To test what this data set could be capable of, the researchers first paired the Zip code-level vehicle data with numbers on race, income and education from the American Community Survey. They did this for a random 15 percent of the Zip codes in their data set to create a “training set.” They then created another algorithm to go through the training set to see how vehicle characteristics correlated with neighborhood characteristics: What kinds of vehicles are disproportionately likely to appear in white neighborhoods, or black ones? Low-income vs. high-income? Highly-educated areas vs. less-educated ones?
That yielded a number of reliable correlations. The five vehicle types most closely associated with white neighborhoods, for instance, were SUVs, cars made by Jeep and Subaru, expensive cars, and cars classified as “wagons.” In black neighborhoods, on the other hand, Cadillacs, Buicks, Mercurys, Chryslers and sedan-type vehicles were more prevalent.
You can do similar exercises for other demographic characteristics, like educational attainment. People with graduate degrees were more likely to drive Audi hatchbacks with high city MPG. Those with less than a high school education, on the other hand, were more likely to drive cars made by U.S. manufacturers in the 1990s.
One important thing to note is that these are just correlations. Saying that white people are more likely to drive Subaru wagons isn't the same as saying all white people drive Subaru wagons, or that all Subaru wagons are driven by white people. But the data set showed that white people were more likely than black or Asian people to drive those cars.
Armed with all these correlations, it was time to put the algorithm to its true test: Could it accurately infer the demographics of the remaining 85 percent of Zip codes, given only the car data?
Short answer: yep. “We found a strong correlation between our results and ACS [American Community Survey] values for every demographic statistic we examined,” the researchers wrote. They plotted the algorithm's demographic estimates against the actual numbers from the ACS and measured their correlation coefficient: a number from zero (no correlation) to 1 (perfect correlation) that measures how accurately one set of numbers can predict the variation in a separate set of numbers.
At the city level, the algorithm did a particularly good job of predicting the percent of Asians (correlation coefficient of 0.87), blacks (0.82) and whites (0.77). It also predicted median household income (0.82) quite well. On measures of educational attainment, the correlation coefficients ran from about 0.54 to 0.70 — again, not perfect, but fairly impressive accuracy considering the predictions derived solely from auto information and nothing else.
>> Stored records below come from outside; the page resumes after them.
Estimates, from a fitted model

For each compound: ML-estimated direct band gap [eV]; ML-estimated thermal conductivity [W/(m K)]; ML-estimated band-gap energy [eV]; ML-estimated Debye temperature θ_D [K]; ML-estimated temperature of fusion [K]
C3LaN5: 4.68 4.72 4.4 377 1100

ML-hybrid DFT (HSE06) predicts that ZnNiCoF6 (space group P-31c) has a predicted band gap of 5.02 eV. ML-hybrid DFT (HSE06) predicts that Cu2BeBr5 (space group Cm) has a predicted band gap of 0.41 eV. ML-hybrid DFT (HSE06) predicts that CaIn2Ge2O8 (space group P-3) has a predicted band gap of 4.20 eV. ML-hybrid DFT (HSE06) gives LaAlSe3 (space group C2/m) a predicted band gap of 1.94 eV. ML-hybrid DFT (HSE06) predicts that CaAg2HfO4 (space group Pbcm) has a predicted band gap of 3.40 eV. ML-hybrid DFT (HSE06) gives P3H13C9N2O (space group Cm) a predicted band gap of 4.64 eV. ML-hybrid DFT (HSE06) gives Sc20Zn6Ga7Ru6 (space group P6/mmm) a predicted band gap of 0.00 eV. ML-hybrid DFT (HSE06) gives KRb2C9N9O12 (space group P-1) a predicted band gap of 2.84 eV. ML-HSE06+D3 gives Ag2InGaTe2Se2 (space group C2) a predicted band gap of 1.15 eV. ML-hybrid DFT (HSE06) predicts that Cs2Fr2TeS (space group P-6m2) has a predicted band gap of 2.30 eV. ML-DD-r2SCANH with spin-orbit coupling gives ordered Mg0.2Hg0.8S (space group P3m1) a predicted band gap of 0.83 eV. ML-hybrid DFT (HSE06) predicts that Bi5In2O12 (space group C2/m) has a predicted band gap of 0.00 eV. ML-hybrid DFT (HSE06) predicts that MgAl2Si2O8 (space group P-3) has a predicted band gap of 6.80 eV. ML-hybrid DFT (HSE06) gives Rb6PuO6 (space group R-3) a predicted band gap of 2.63 eV. ML-DD-RSH-CAM with spin-orbit coupling predicts that USnH6C5O8 (space group P21/c) has a predicted band gap of 5.45 eV. ML-hybrid DFT (HSE06) gives BaYAgTe3 (space group P21/m) a predicted band gap of 1.21 eV. ML-hybrid DFT (HSE06) predicts that Na2MoCl6 (space group R-3) has a predicted band gap of 1.33 eV. ML-hybrid DFT (HSE06) gives NaSbSe2 (space group C2/c) a predicted band gap of 1.01 eV. ML-hybrid DFT (HSE06) predicts that C14H10O4Sn (space group P-1) has a predicted band gap of 3.42 eV. ML-hybrid DFT (HSE06) gives Ti6Mn9Cr5Ni20S40 (space group P-1) a predicted band gap of 0.51 eV. an ML model of an optimally tuned hybrid gives ordered SiSe0.0625S1.9375 (space group P2/m) a predicted band gap of 4.00 eV. ML-DD-r2SCANH with spin-orbit coupling predicts that Na2Ga2GeSe3O3 (space group P-1) has a predicted band gap of 4.16 eV. ML-hybrid DFT (HSE06) gives Ba2CuZrS5 (space group Cmc21) a predicted band gap of 0.00 eV. ML-GW (G0W0 from r2SCAN) predicts that RbU4H4O5N2SF·H2O (space group P-1) has a predicted band gap of 1.78 eV.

Estimates from a network trained on simulations for real and hypothetical materials (not simulated directly)

According to ML-r²SCAN, LaPd₄As₂ (space group #136) has an electrical resistivity at 300 K of 57 μΩ·cm. According to ML-r²SCAN, Sc₃MoN₄ (space group #215) has an electrical resistivity at 300 K of 67 μΩ·cm. At the ML-r²SCAN level, ordered Mg₀.₃₇₅Zn₀.₆₂₅ (space group #65) shows an electrical resistivity at 300 K of 7 μΩ·cm. According to ML-GGA-PBEsol, Tl2AsS (space group P4/mmm) has an electrical resistivity at 300 K of 26 μΩ·cm.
1. GaN with an a-Ti0.8Nb0.2O2.1 overlayer: ML-r²SCAN with hybrid band edges (remark: a learned potential made the glass; this method failed a lab check) electron barrier from the semiconductor into the insulator 0.7 eV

BaZrF6 [P21/c] | ML-r2SCAN | electronic band gap at the r2SCAN level without SOC 7.24 eV
Na16Sn3GeS12O4 [P21/m, no. 11] | ML-r2SCAN | electronic band gap at the r2SCAN level without SOC 2.55 eV
CsHgSiS3 [C2, no. 5] | ML-r2SCAN | electronic band gap at the r2SCAN level without SOC 2.63 eV
Zn8Ag14S7I2Br14 [P-1, no. 2] | ML-r2SCAN | electronic band gap at the r2SCAN level without SOC 1.85 eV
Sn3GeSe4 [R3m, no. 160] | ML-r2SCAN | electronic band gap at the r2SCAN level without SOC 0.19 eV
Rb3La(PS4)2 [P-3m1, no. 164] | ML-r2SCAN | electronic band gap at the r2SCAN level without SOC 2.54 eV
Sr4Sn3PbS12 [Pm-3m] | ML-r2SCAN | electronic band gap at the r2SCAN level without SOC 0.19 eV
Cs2RbVO4 [P21/m, no. 11] | ML-r2SCAN | electronic band gap at the r2SCAN level without SOC 4.39 eV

Learned estimates of DFT results for materials that may not exist (not simulated directly):

Calculations on scandium disilicate [P1̄] with ML-DFT (r2SCAN) yield an elastic modulus of 192 GPa.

Neural-network predictions for known or invented materials

[ML-r2SCAN+rVV10 with HSE06 band edges] monolayer GaS on Pt(111) (remark: this method failed a lab check): electron Schottky barrier = 1.1 eV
Learned estimates of DFT results for materials that may not exist:

ML-r²SCAN run on Ca2Rb3RuO6 (C2/m), at 300 K finished: lattice thermal conductivity in 100 nm grains = 2.7 W/(m K)
ML-r²SCAN run on KMg4(PO4)3 (P-1), at 300 K finished: lattice thermal conductivity in 100 nm grains = 2.6 W/(m K)
ML-r2SCAN+rVV10 run on BaSnOS (Pnma), at 300 K finished: lattice thermal conductivity in 100 nm grains = 1.7 W/(m K)
ML-r²SCAN run on Al3Cr2Hg10B3Sb2Se20 (P1), at 300 K finished: lattice thermal conductivity in 100 nm grains = 0.38 W/(m K)
ML-r2SCAN+rVV10 run on In2Ag3Br3Cl6 (P4/mmm), at 300 K finished: lattice thermal conductivity in 100 nm grains = 0.5 W/(m K)
ML-r²SCAN run on sodium tetrafluoroaurate(III) (I4/mcm), at 300 K finished: lattice thermal conductivity in 100 nm grains = 1.3 W/(m K)
ML-r2SCAN+rVV10 run on Pd(PF6)2 (P-1), at 300 K finished: lattice thermal conductivity in 100 nm grains = 1.2 W/(m K)
ML-r²SCAN run on ZnGdO(BO3) (Ama2), at 300 K finished: lattice thermal conductivity in 100 nm grains = 2.0 W/(m K)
Crystal	Method	Remark	Work of separation [J/m²]
NaF(100)/body-centered cubic W(100) junction, coincidence cell 3	ML-r2SCAN+rVV10	this method failed a lab check	0.8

{"formula": "Y4MgCu3", "sg": "Pmmm", "case": "(011)-oriented surface", "xc": "ML-DFT-r2SCAN", "work function [eV]": 3.1}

- PtSnS4 (P2/m): ML-hybrid DFT (HSE06) estimated E_g 1.74 eV
- cubic ScZrPd6 (Fm-3m, No. 225): ML-r2SCAN, from the Fermi surface direction-averaged plasma frequency 4.09 eV
- interface between Cd3La and ZrO2: ML-DFT (r2SCAN) (remark: a learned potential made the glass; this method failed a lab check) metal gate effective work function 3.59 eV
- triclinic CoIr7Ge8(101) (P-1, No. 2): an ML model of the study of adsorption in HSE06+D4 (starting from r2SCAN's structures) oxygen adsorption energy E_ads at the HSE06-D4 level 0.58 eV
- Pr7YScIn7Se17 (R-3): ML-r2SCAN+rVV10 (remark: 4f levels left out) estimated E_g 0.96 eV
- tetragonal BaPt3In4 (P4/mmm, No. 123): ML-DFT (r2SCAN) estimated E_g 0.00 eV
- monoclinic TaVAl(111) (P2/m, No. 10): ML-DFT (r2SCAN) work function φ 4.35 eV
- amorphous Al70Mg23B7 oxynitride with 50% N: ML-r2SCAN+rVV10 (remark: a learned potential made the glass) mass density ρ_m 2.93 g/cm^3
- Rb5Ti3MoBr5Cl9F (P-1): ML-r2SCAN+U+rVV10 formation energy from the elements -1.98 eV/atom
- cubic YSe(100) deposited on tetragonal TiAl(110): ML-r2SCAN+rVV10 (remark: this method failed a lab check) separation work 1.46 J m-2
- orthorhombic Lu2RuO5 (P212121, No. 19): ML-DFT (r2SCAN) electron band mass 11.6 m₀
- junction between Ge and AlAs0.6875P0.0625Sb0.25 on InSb(001): ML-HSE06+SOC (remark: this method failed a lab check) valence band discontinuity ΔE_v (positive if higher in the first layer) 0.74 eV
- Ru2P/GaN(000-1): ML-DFT (r2SCAN) interfacial energy 1.76 J m-2
- non-crystalline Al-Si-O-N (cation ratio Al:Si = 52:48, N/(N+O) = 0.16): ML-r2SCAN+rVV10 (remark: a learned potential made the glass) mass density ρ_m 2.81 g/cm^3
- MoNi4/Si(001), with Ga segregation: ML-DFT (r2SCAN) interfacial energy -0.39 J m-2
- orthorhombic GdFe2SiC(112) (Cmcm, No. 63): ML-DFT (r2SCAN) E_ad of N using r²SCAN -1.41 eV
- MnB2O4 (C2/c), (112) surface, from the bulk band edges: ML-r2SCAN+U VBM depth below vacuum 6.24 eV
- orthorhombic IrPd4Pt (Cmmm, No. 65): ML-DFT (r2SCAN) plasma energy 5.76 eV
- Sr12Nb6TeO (Cmc21), (221) surface: ML-RPBE E_ads(H) from RPBE -0.75 eV
- GaAs0.875P0.125/Al0.375Ga0.625As on In0.5Ga0.5P(001): ML-HSE06+SOC (remark: this method failed a lab check) conduction band discontinuity ΔE_c (positive if higher in the second layer) 0.24 eV
- monoclinic Ag8AlRh7S16 (C2/m, No. 12): ML-DFT (r2SCAN) isotropic average of the lattice thermal conductivity tensor at 300 K without isotopic disorder (phonon Boltzmann equation, r2SCAN meta-GGA) 4.1 W m⁻¹ K⁻¹
- Yb/α-Ga2O3(0001): ML-DFT (r2SCAN) interfacial energy -6.57 J m-2
- monoclinic BeSb2O4 (C2/m, No. 12): ML-DFT (r2SCAN) r2SCAN high-frequency relative permittivity 4.44
- non-crystalline Y0.41Si0.31Sr0.28Ox: ML-hybrid DFT (HSE06) (remark: a learned potential made the glass) estimated band gap E_g including band-tail states 5.19 eV
- non-crystalline Ca0.47Ta0.32Si0.21Ox: ML-r2SCAN with HSE06's shift (remark: a learned potential made the glass; this method failed a lab check) estimated Tauc optical gap 5.27 eV
- orthorhombic Rb2Co3Se4 (Fmmm, No. 69), V_Se center: ML-hybrid DFT (HSE06) (remark: further charges may be stable) (−1/0) CTL above the VBM 1.64 eV
- tetragonal ordered Mn4As0.5P2.5 (I-4, No. 82): ML-hybrid DFT (HSE06) estimated E_g 0.00 eV
- cubic BaZrO3(110)/rhombohedral Ba3As2O8(0001) heterojunction: ML-r2SCAN+rVV10 with HSE06 band edges valence band discontinuity ΔE_v (positive if higher in the film) 0.42 eV
- Zr6FeAl2/3C-SiC(001): ML-DFT (r2SCAN) interfacial energy 1.54 J m-2
- tetragonal Pt3TlAs (P4mm, No. 99): ML-r2SCAN+rVV10 estimated E_g 0.00 eV
- orthorhombic ordered CuHgSeBr0.75Cl0.25(001) (Pmma, No. 51): ML-r2SCAN+rVV10 surface formation energy 0.27 J m-2
- orthorhombic Mn2Rh(151) (Cmcm, No. 63): ML-DFT (r2SCAN) work function φ 4.31 eV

ordered Mo2Si0.5Ge0.5 (P4/mcc, no. 124); ML-r²SCAN; interband ε2 (3 eV): 20.9
ordered LaAu2In0.5Ga1.5 (P-4m2, no. 115); ML-r²SCAN; interband ε2 (3 eV): 9.3
In6ZnCu10 (P-31m, no. 162); ML-r²SCAN; interband ε2 (3 eV): 9.7
Mo3TaN (Pm-3m); ML-r²SCAN; interband ε2 (3 eV): 24.0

Am$_6$MoO$_{12}$ (R$\bar{3}$, No. 148), Am vacancy diffusion, ion charge: 3, path: the easiest | ML-HSE06 on a learned potential's paths | E$_{mig}$: 2.10 eV
Sr3Cd2As2Se2 (R-3m), As migration by the interstitial mechanism, charge: 1, path: the easiest | ML-HSE06 on a learned potential's paths | E$_{mig}$: 0.60 eV
La$_2$ScCd$_2$CuSi$_3$S$_{12}$ (P$\bar{1}$, No. 2), S diffusing interstitially, path: the easiest | ML-r²SCAN+rVV10 on a learned potential's paths | E$_{mig}$: 0.68 eV
La$_2$O$_3$ (Ia$\bar{3}$, No. 206), La vacancy diffusion, ion charge: 3, path: the easiest | ML-HSE06 on a learned potential's paths | E$_{mig}$: 2.11 eV
Mg3P4 (Fdd2), Mg migration by the vacancy mechanism, path: the easiest | ML-r²SCAN+rVV10 on a learned potential's paths | E$_{mig}$: 0.79 eV
Na5Sc3V2GaN9 (P21/c), N migration by the vacancy mechanism, charge: -3, path: the easiest | ML-r²SCAN on a learned potential's paths | E$_{mig}$: 1.35 eV
Sr$_2$Bi$_2$O$_5$ (Pnma, No. 62), Sr vacancy diffusion, ion charge: 2, path: the easiest | ML-r²SCAN on a learned potential's paths | E$_{mig}$: 1.29 eV
Ca$_2$HgZnS$_4$ (I$\bar{4}$, No. 82), Hg vacancy diffusion, ion charge: 2, path: the easiest | ML-HSE06 on a learned potential's paths | E$_{mig}$: 0.78 eV
Cr$_4$Mo$_8$Ir$_3$W$_{21}$ (I4, No. 79), W diffusing interstitially, path: the easiest | ML-r²SCAN on a learned potential's paths | E$_{mig}$: 0.68 eV
Au$_2$VSb (I4/mmm, No. 139), Au vacancy diffusion, path: the easiest | ML-r²SCAN on a learned potential's paths | E$_{mig}$: 0.55 eV
MgFeGa (Pbcm, No. 57), Mg vacancy diffusion, path: the easiest | ML-r²SCAN on a learned potential's paths | E$_{mig}$: 0.63 eV
ZnBe$_4$O$_5$ (P2$_1$, No. 4), Zn vacancy diffusion, ion charge: 2, path: the easiest | ML-HSE06 on a learned potential's paths | E$_{mig}$: 0.94 eV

ML-r²SCAN gives Bi2 Ca1 O6 Ti1 [R3] a predicted dE_g/d ln V of 1.50 eV. ML-r2SCAN+U predicts that CaCrO(AsO4) [C2/c] has a predicted dE_g/d ln V of -1.75 eV. ML-r2SCAN+rVV10 gives tin sesquioxide (Sn₂O₃) [Cmcm] a predicted dE_g/d ln V of 3.94 eV. ML-r2SCAN+rVV10 predicts that C₂₁H₁₅BrOS [P1̄] has a predicted dE_g/d ln V of 1.10 eV.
triclinic HfMnO6Sb2 (space group P1, triclinic) / ML-DFT (r2SCAN) (remark: without LO-TO splitting) / top optical phonon: 726 cm-1
cubic O6PrSbSr2 (space group Fm-3m, cubic) / ML-PBEsol+U (remark: without LO-TO splitting) / top optical phonon: 760 cm-1
tetragonal Ag2GaSe4Y (space group I-4, tetragonal) / ML-r²SCAN+rVV10 (remark: without LO-TO splitting) / top optical phonon: 249 cm-1
trigonal Ga2N5Nb7 (space group P31, trigonal) / ML-DFT (r2SCAN) (remark: without LO-TO splitting) / top optical phonon: 622 cm-1
triclinic BiMnO7V2 (space group P-1, triclinic) / ML-r²SCAN+U (remark: without LO-TO splitting) / top optical phonon: 876 cm-1
Cs2BaSiO4 (space group Cmce) / ML-DFT (r2SCAN) (remark: without LO-TO splitting) / top optical phonon: 915 cm-1
hexagonal Ga3Se4Sn (space group P63mc, hexagonal) / ML-r²SCAN+rVV10 (remark: without LO-TO splitting) / top optical phonon: 297 cm-1
rhombohedral Ba3Mn2O8 (space group R-3m, rhombohedral) / ML-r²SCAN+U (remark: without LO-TO splitting) / top optical phonon: 842 cm-1
Ca12MgZn5 (space group Immm) / ML-DFT (r2SCAN) (remark: without LO-TO splitting) / top optical phonon: 206 cm-1
tetragonal CeCoLi2O4 (space group I-42m, tetragonal) / ML-r²SCAN+U (remark: without LO-TO splitting) / top optical phonon: 594 cm-1
hexagonal AcN (space group P63mc, hexagonal) / ML-DFT (r2SCAN) (remark: without LO-TO splitting) / top optical phonon: 345 cm-1
orthorhombic AgAlHg2Te4 (space group Pmn21, orthorhombic) / ML-r²SCAN+rVV10 (remark: without LO-TO splitting) / top optical phonon: 311 cm-1
VGa3 (space group P42/mnm) / ML-DFT (r2SCAN) (remark: without LO-TO splitting) / top optical phonon: 309 cm-1
rhombohedral La8N3O5 (space group R-3m, rhombohedral) / ML-DFT (r2SCAN) (remark: without LO-TO splitting) / top optical phonon: 444 cm-1
La2O2Se (space group P-3m1) / ML-DFT (r2SCAN) (remark: without LO-TO splitting) / top optical phonon: 390 cm-1
monoclinic Cr2CuH2O8 (space group P21/c, monoclinic) / ML-r²SCAN+U (remark: without LO-TO splitting) / top optical phonon: 3689 cm-1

“Taken together, these results show our ability to estimate demographic parameters, as assessed by the ACS, using the automated identification of vehicles in Google Street View data,” the researchers wrote. They pointed out that if they broadened the scope of their inquiry — extracting not just cars, for instance, but also features of homes, landscaping, or sidewalks and roads — they would probably be able to achieve even greater accuracy.
It's a little unsettling that a computer can figure out so much about us simply by noting what types of vehicles we drive, and indeed the authors note that the research raises “important ethical concerns” related to expectations of privacy and fairness. What happens if say, insurers start charging higher rates based on Street View photos of neighborhoods? Or if a bank denies a mortgage to someone based on the type of car they drive?
The researchers say those perils need to be carefully weighed against the prospect of more accurate and more immediate data on the communities we live in, which could be used to improve our understanding of ourselves — “the potential to measure demographics with fine spatial resolution, in close to real time.”